New Wind to Blow Through Austin
Composer John Corigliano chooses UT to premiere symphony
By Robert Faires, Fri., Dec. 26, 2003
In the realm of symphonic music, the premiere of a new work by John Corigliano is major news. He is, after all, a composer who holds both a Pulitzer Prize (for his Symphony No. 2) and an Academy Award (for his film score of The Red Violin) and who made a major contribution to contemporary opera with his 1991 work The Ghosts of Versailles. When his work is played, people listen ... people all over the world. Right now, their ears are eagerly anticipating Corigliano's Symphony No. 3 for Wind Ensemble, scheduled to premiere on the composer's birthday, Feb. 16, in 2005, and where will that premiere take place? Right here in Austin, in Bass Concert Hall, where it will be played by none other than the UT Wind Ensemble. You see, the UT School of Music has commissioned the work and will use it to give their students the opportunity to take part in "the creation of a major new work from the ground up," as Wind Ensemble director Jerry F. Junkin puts it.

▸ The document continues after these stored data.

First-principles data

1. Co2CaGe2 (I4/mmm, No. 139): DFT-LDA density of states within about 0.2 eV of the Fermi level 0.448 states/eV per atom
2. SnLuPBr (R3m, No. 160), +0.75% uniaxial strain along [0001]: rVV10 density of states within about 0.2 eV of the Fermi level 0.603 states/eV per atom, mean Fermi velocity 2.368 10⁵ m/s, energy relative to the unstrained cell 0.162 meV/atom, uniaxial stress, positive in tension 0.237 GPa
3. CrFeB8 (P2/m), +1.2% biaxial strain in the (001) plane: GGA-PBE (remark: doubtful: the average over energy may be far from the value at the Fermi level itself, and can even change the other way) density of states within about 0.2 eV of the Fermi level 0.175 states/eV per atom
4. cubic perovskite BaMoO3 (Pm-3m), +2% biaxial strain in the (110) plane: vdW-DF-C09 (remark: doubtful: the k-mesh, or the interpolation on it, may be too coarse) density of states within about 0.2 eV of the Fermi level 0.393 states/eV per atom
5. Ni3Zn3GaSb (Amm2), +2.4% biaxial strain in the (001) plane, other dimensions held: WC density of states within about 0.2 eV of the Fermi level 0.429 states/eV per atom
6. Ba2AsVO6 (P4/mmm, No. 123), on the lattice of Ba2SbVO6: GGA-PBE density of states within about 0.2 eV of the Fermi level 0.154 states/eV per atom, spin polarisation near the Fermi level 6.73 %, largest spin moment on one atom 0.094 μB
7. ZrCo2SrO6 (P4/mmm, No. 123), at 9 GPa: GGA-PBE (remark: doubtful) density of states within about 0.2 eV of the Fermi level 0.320 states/eV per atom
8. PbRuPAs (P3m1): GGA-PBEsol density of states within about 0.2 eV of the Fermi level 0.543 states/eV per atom, mean Fermi velocity 5.265 10⁵ m/s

Simulation summary

When Sc$_5$Pd$_2$Al$_4$ (space group #55) is calculated with r²SCAN, the electrons per atom (filled shells, Sc 3d) is 1.8, the band centre from the Fermi level (filled shells, Sc 3d) is -1.95 eV, the electrons per atom (filled shells, Pd 4d) is 9.2, the band centre from the Fermi level (filled shells, Pd 4d) is -4.01 eV, the electrons per atom (filled shells, Al 3p) is 2.5 and the band centre from the Fermi level (filled shells, Al 3p) is -2.40 eV.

DFT results

formula & space group & case & method & remark & result \\
\hline
Al(CH₃)Br* → Al(CH₃)* + Br* on Al/Sc-terminated Al₃Sc(111) & - & - & harmonic transition-state theory on r2SCAN+rVV10//rev-vdW-DF2 & the same calculation in rev-vdW-DF2 missed its lab check on barriers & log10 of the forward rate constant in s⁻¹ (200 °C) 10.6; log10 of the forward rate constant in s⁻¹ (300 °C) 11.0; log10 of the forward rate constant in s⁻¹ (400 °C) 11.2; log10 of the backward rate constant in s⁻¹ (300 °C, per site at unit coverages) 9.8 \\
the reaction cymene* → cyclo[C(C(CH3)2)CHCHC(CH3)CHCH]* + H* on Ru(10-11) & - & cymene: p-cymene & rev-vdW-DF2 & this method missed its lab check & activation barrier from the adsorbed reactant 0.11 eV; energy of the transition state relative to the gas-phase reactant -2.87 eV \\
4H-silicon carbide & - & substitutional Nb impurity at the C site, on the 2a site with 4 Si neighbours at a mean 1.89 Å & r2SCAN with HSE06 band edges & less sure for a partly filled d or f shell; the host's gap may be too narrow & transition level above valence band (+2/+1) 1.42 eV; transition level below conduction band (+2/+1) 1.72 eV \\
fluorinated β-Ga2O3(010), with 11.6 F per nm² & - & ligand transfer F* + TiCl4 → Cl* + TiFCl3, which hands Cl to a top Ga atom (originally bonded to 3 F and 2 O), 1.37 nm² cell & ωB97M-V//r2SCAN+rVV10 & r2SCAN+rVV10 missed its lab check on barriers; a higher saddle may lie on the way; a lower path may exist; the saddle may be that of another motion; the surface is metastable, as it has a lower form & activation barrier (from the adsorbed state) 0.54 eV; transition-state energy (relative to the separated reactants) -0.90 eV; reverse barrier (from the adsorbed products) 0.99 eV; overall barrier (largest rise from any state to a later one, desorption included) 1.27 eV \\
amorphous ternary oxide containing indium and zinc in a mole ratio of 1 to 3 & - & In atom (bonded to 6 O at 2.07 to 2.25 Å), defect-free, quenched sample 1 & HSE06 on r2SCAN geometries & such values missed their lab check, which had only other elements; a learned potential made the glass & quadrupole coupling C_Q of ¹¹⁵In -223 MHz \\
gas-phase dissociative electron attachment e⁻ + MoCpH2 → MoCpH + H⁻ & - & - & PBE0-D3(BJ)//ωB97X-D3(BJ) & not checked against measurements; a ground state's spin is unsure & thermochemical threshold energy at 0 K 2.13 eV \\
gas-phase reaction ZnF → Zn + F & - & - & PBE0-D3(BJ) & - & bond dissociation enthalpy at 298 K 285.9 kJ/mol; reaction entropy at 298 K and 1 bar 87 J/(mol K) \\
Sr_Pb substitutional defect at the 180° DW on (100) in tetragonal PbTiO₃ & - & with a and b clamped to SrTiO3, charge 0, defect at (0, 0, 0) of the non-polar parent's cell, one defect per 65 Å² of wall & PBEsol on r2SCAN+rVV10 geometries & not checked against measurements & binding energy to the wall (positive if they attract) 0.101 eV; size of its energy difference between the two domains 0.001 eV \\
gaseous GeCl4(NHMe2) & - & name: tetrachloro(dimethylamine)germanium & ωB97X-D3(BJ) & - & zero-point energy 2.801 eV \\
gaseous RuCl(OH)⁺ & - & quartet, cation of: chloro(hydroxo)ruthenium & PBE0-D3(BJ)//ωB97X-D3(BJ) & the doublet is spin-contaminated, so the true gap may differ much & electronic energy of the doublet relative to the quartet 0.48 eV \\
amorphous organosilicate dielectric (SiCOH) containing one -CH3 group per silicon atom (simulated as Si₂₂C₂₂O₃₃H₆₆) & - & reaction Si-O + H2O → Si-OH + H-O of one molecule with one Si-O bond, at one 1.63 Å bond picked as typical, with the attacked Si bonded to 3 O and 1 C, and the leaving O to 2 Si at an angle of 130° to the bond & rev-vdW-DF2 on r2SCAN+rVV10 geometries & the same calculation in r2SCAN+rVV10 missed its lab check on reaction energies; the glass is a bond-switching model & reaction energy (from the free gas and the empty glass, negative if favourable) 0.13 eV \\
anatase titanium dioxide & - & Li in an interstitial position & r2SCAN with HSE06 band edges & a lower state may be missing & highest stable charge 1 e; lowest stable charge 0.00 e \\
methylated a-SiO₂ slab modeling SiOCH, bearing 2.8 Si-CH₃ groups and 1.4 OH groups per nm² & - & reaction O-H* + MoCp2H2 → O-MoH(C5H5)2* + H2 (MoCp2H2 = bis(cyclopentadienyl)dihydridomolybdenum), 1.45 nm² cell & HSE06-D3(BJ)//r2SCAN+rVV10 & r2SCAN+rVV10 missed its lab check on barriers; one patch of a glass that a learned potential made; the slab may have a lower form & activation barrier (from the adsorbed state) 2.12 eV; transition-state energy (relative to the separated reactants) 1.11 eV \\
w-GaN:Sb with Sb at 16.7% of cation sites & - & stress-free, one quasi-random Ga40Sb8N48 cell, single domain & r²SCAN & the same calculation in r2SCAN+rVV10 missed its lab check; the gap is narrow, which makes responses unsure & piezoelectric constant d33 0.5 pm/V; piezoelectric constant d31 -0.1 pm/V; piezoelectric constant d15 -3.2 pm/V; piezoelectric constant d33,f of a clamped film (along c) 0.41 pm/V \\
wurtzite GaN with Sc on 33.3% of the cation sites, with the dopants filling adjacent basal planes in turn & - & stress-free, Ga32Sc16N48 cell & r²SCAN & the same calculation in r2SCAN+rVV10 missed its lab check & optical permittivity perpendicular to c 5.83; optical permittivity along c 5.80 \\
amorphous ternary oxide containing indium and gallium in a mole ratio of 3 to 1 & - & O atom (bonded to 2 In and 2 Ga; 3.54 Å from the defect) at an O vacancy holding one H (charge -1; as H on metal; the missing O was bonded to 3 In and 1 Ga; nearest metals In at 2.1 Å, Ga at 2.2 Å, In at 2.5 Å, In at 2.7 Å and In at 3.7 Å) & r²SCAN & such values missed their lab check; a learned potential made the glass; it may ionize in a larger cell; metals trap two of the electrons, and in HSE06 such forms are almost never as stable as charge +1; the sign means little, as η is near 1 & quadrupole coupling C_Q of ¹⁷O -1.68 MHz; field-gradient asymmetry η 0.98 \\
isolated neutral C–Hf atom pair & - & lowest electronic state found, classical scattering by the repulsive part of the potential, by centre-of-mass energy & scalar-relativistic ωB97M-V & not checked against measurements & momentum-transfer cross section (at 100 eV) 2.56 Å²; momentum-transfer cross section (at 300 eV) 1.56 Å²; momentum-transfer cross section (at 1000 eV) 0.775 Å²; momentum-transfer cross section (at 3000 eV) 0.362 Å² \\
missing O atom with H added, near the boundary of amorphous HfO₂ on amorphous InGaZnO₄ & - & 0.0 Å into the amorphous HfO2 from interface 1 & HSE & one site in one model; shallow levels aren't counted; the passivant doesn't stay bonded at the defect; includes a wider rearrangement of the stack; its depth differs with its charge & stable charge across the gap of amorphous InGaZnO4 3 e \\
tungsten & #229 & in tension along [111], other stresses relaxed & r²SCAN & - & strain energy (at 30% tensile strain) 816.0 meV/atom \\
NMe3 adsorbed on bare RuAl(110) & - & coverage 1.00 per nm², intact & rev-vdW-DF2 & - & shortest bond from adsorbate N to surface Ru 2.35 Å \\
GaCuZr & #194 & r2SCAN structure & GGA-PBEsol & the lattice has imaginary phonons at 295 K in one or more functionals & mean Fermi velocity 4.02 ×10⁵ m/s \\
NH₂/NH-terminated β-Si₃N₄(0001) (6.0 NH₂ nm⁻², 6.0 NH nm⁻²) & - & band of the symmetric Si-H stretch of SiH2 bonded to I and N (one mode per cell) at the reacting site after the step N-H* + SiH2I2 → N-SiH2I* + HI, 1.5 nm² cell & GGA-PBEsol & not checked against measurements; the product may have lower forms; rough, from few k-points & infrared intensity (per cell, summed over both in-plane directions) 73 km/mol \\
InGaZnO₄ in a low-density amorphous state at 5.53 g/cm³ & - & In atom (bonded to 4 O and 1 H; to 5 O without the defect; 2.45 Å from the defect) at an O vacancy holding two H (charge 0; as two H on metals; the missing O was bonded to 4 In; nearest metals In at 2.1 Å, In at 2.3 Å, In at 2.3 Å, In at 2.5 Å and Zn at 3.5 Å) & HSE06 on r2SCAN geometries & such values missed their lab check, which had only other elements; a learned potential made the glass; the structure isn't a minimum in HSE06; the sign means little, as η is near 1 & quadrupole coupling C_Q of ¹¹⁵In -225 MHz \\
the reaction CH3* + O* → CH2* + OH* on Mo(321) & - & - & harmonic transition-state theory on r2SCAN+rVV10//rev-vdW-DF2 & the same calculation in rev-vdW-DF2 missed its lab check on barriers & log10 of the forward rate constant in s⁻¹ (200 °C, per site at unit coverages) -2.1; log10 of the forward rate constant in s⁻¹ (300 °C, per site at unit coverages) 0.5; log10 of the forward rate constant in s⁻¹ (400 °C, per site at unit coverages) 2.3; log10 of the backward rate constant in s⁻¹ (300 °C, per site at unit coverages) 6.2 \\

Computed values

With hybrid DFT (HSE06), we obtain for a neutral Se vacancy (5-fold site) in CaY2Se4 (P2/m) (28-atom cell) a calculated largest Eg near the Fermi energy of 1.471 eV, a calculated highest occupied to lowest unoccupied eigenvalue gap of 0.509 eV, a net spin magnetisation per cell of 0.000 μ_B and a maximum local spin moment of 0.001 μ_B.
Calculations on La2FeAlO6 (C2/m) with r2SCANh (remark: doubtful) yield a calculated largest Eg near the Fermi energy of 2.940 eV.
Calculations on CdZn5S5Se (Cm) with ωB97X yield a calculated largest Eg near the Fermi energy of 7.111 eV and a calculated highest occupied to lowest unoccupied eigenvalue gap of 7.111 eV.
With HSEsol, we obtain for CdSnAs2 (P-4m2) a calculated largest Eg near the Fermi energy of 0.235 eV and a calculated highest occupied to lowest unoccupied eigenvalue gap of 0.235 eV. In experiments on CdSnAs2 (chalcopyrite, I-42d), the band gap is 0.26 eV (298 K).
With hybrid DFT (HSE06), we obtain for a P_S center (site 2 of 3) in ordered CdS0.6Te0.4 (Cm) (1 out of 9) (remark: doubtful) a calculated largest Eg near the Fermi energy of 1.119 eV and a maximum local spin moment of 0.076 μ_B. Measurements on CdS0.6Te0.4 (alloy) find an optical gap of 1.54 eV (film, direct allowed transition, Tauc plot).
With HSEsol, we obtain for a neutral Se vacancy (site 4 of 5) in Sn2BiSbSe5 (Cm) (36-atom cell) (remark: doubtful) a calculated largest Eg near the Fermi energy of 0.255 eV and a calculated highest occupied to lowest unoccupied eigenvalue gap of 0.255 eV.
Calculations on Cu3N (Pm-3m) with WC yield a calculated largest Eg near the Fermi energy of 0.232 eV and a calculated highest occupied to lowest unoccupied eigenvalue gap of 0.232 eV. Experiment gives it a band gap of 1.75 eV.
Calculations on a Cr_S center in GaS (R-3m) (7.14% Cr-doped) with hybrid DFT (HSE06) (remark: doubtful) yield a calculated largest Eg near the Fermi energy of 0.612 eV. When GaS (3-layer polytype, R-3m) is measured, the band gap is 2.55 eV (film, room-temperature photoluminescence).
Calculations on Ba4Mg2AsO5 (P1) (distant dopant pair) with HISS yield a calculated largest Eg near the Fermi energy of 2.415 eV and a calculated highest occupied to lowest unoccupied eigenvalue gap of 2.415 eV.
With DFT (LDA), we obtain for SnSb2Te4 (R-3m) a calculated largest Eg near the Fermi energy of 0.213 eV and a calculated highest occupied to lowest unoccupied eigenvalue gap of 0.213 eV.
With hybrid DFT (HSE06), we obtain for a Cl_Te center (site 1 of 3) in MgCd5Te6 (P-4m2) (1 out of 12) a calculated largest Eg near the Fermi energy of 1.393 eV and a calculated highest occupied to lowest unoccupied eigenvalue gap of 0.000 eV.
With hybrid DFT (HSE06), we obtain for NaMgIrH6 (F-43m) a calculated largest Eg near the Fermi energy of 4.667 eV and a calculated highest occupied to lowest unoccupied eigenvalue gap of 4.667 eV.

Compound, Symmetry, System, Theory, Phonon frequency at which cumulative κ_lat reaches 50% of the total [cm^-1], Phonon frequency at which cumulative κ_lat reaches 90% of the total [cm^-1]
FeSbO4, Cmmm, at 300 K, r2SCAN+U, 108, 271
MnTeSe4, C2/m, at 600 K, r2SCAN+rVV10, 46, 103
crystal	symmetry	theory	remark	formation energy [eV per atom]	lab value
Si3Yb5	P6_3/mcm, No. 193	MS-PBEl	doubtful: it includes the strain energy of another functional's geometry	-0.3	formation enthalpy = -386.4 kJ/mol (298 K, Knudsen effusion mass spectrometry and weight loss)
Ag5AuSn2	Amm2	GGA-PBEsol	-	0.0	-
With r²SCAN, we obtain for zinc at the aluminum position (site 1 of 3) in ordered Ga₀.₄Al₀.₆P (space group Cm, No. 8) (16.7% Zn) (remark: doubtful: the k-mesh, or the interpolation on it, may be too coarse) a length of lattice vector a of 12.79 Å, a unit-cell parameter b of 3.847 Å and a unit-cell edge length c of 9.463 Å.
Calculated properties

triclinic O$_8$TiV$_3$ in P1 by r2SCAN+U shifted to the HSE06 gap => refractive index at 589 nm (at 35° from b) 2.40, refractive index at 589 nm (at 22° from c) 2.62, refractive index at 589 nm (at 59° from a) 2.75
Sb3SeBr4Cl3 in P3m1 by r2SCAN+rVV10 shifted to the HSE06 gap => refractive index at 589 nm (across c) 2.77, refractive index at 589 nm (along c) 2.61
rhombohedral CuMgTiP3O12 in R3c, No. 161 by r2SCAN shifted to the HSE06 gap => refractive index at 589 nm (across c) 2.32, refractive index at 589 nm (along c) 2.33
monoclinic KMgNaO$_2$ in C2/c by r2SCAN shifted to the HSE06 gap => refractive index at 589 nm (along b) 1.65, refractive index at 589 nm (at 53° from a) 1.65, refractive index at 589 nm (at 17° from c) 1.66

There's something more to this, though, than another case of an institution pinpointing a successful artist and offering him a commission. Corigliano actually approached UT first. Having spent two residencies in Austin with the school's Visiting Composers Series, which brings career composers to campus to work with student composers and hear their works performed by UT music ensembles, Corigliano has become intimately familiar with the university's music program. Also, in 2001, he was recipient of the Eddie Medora King Award for Musical Composition, a $25,000 prize given out biannually at the School of Music to a composer for an outstanding body of work. No doubt his time here gave him enough appreciation of the school's quality that he felt comfortable putting a new composition in its hands.
Junkin hopes to have Corigliano back in Austin for several residencies during the 2004-05 school year in preparation for the new symphony's performance.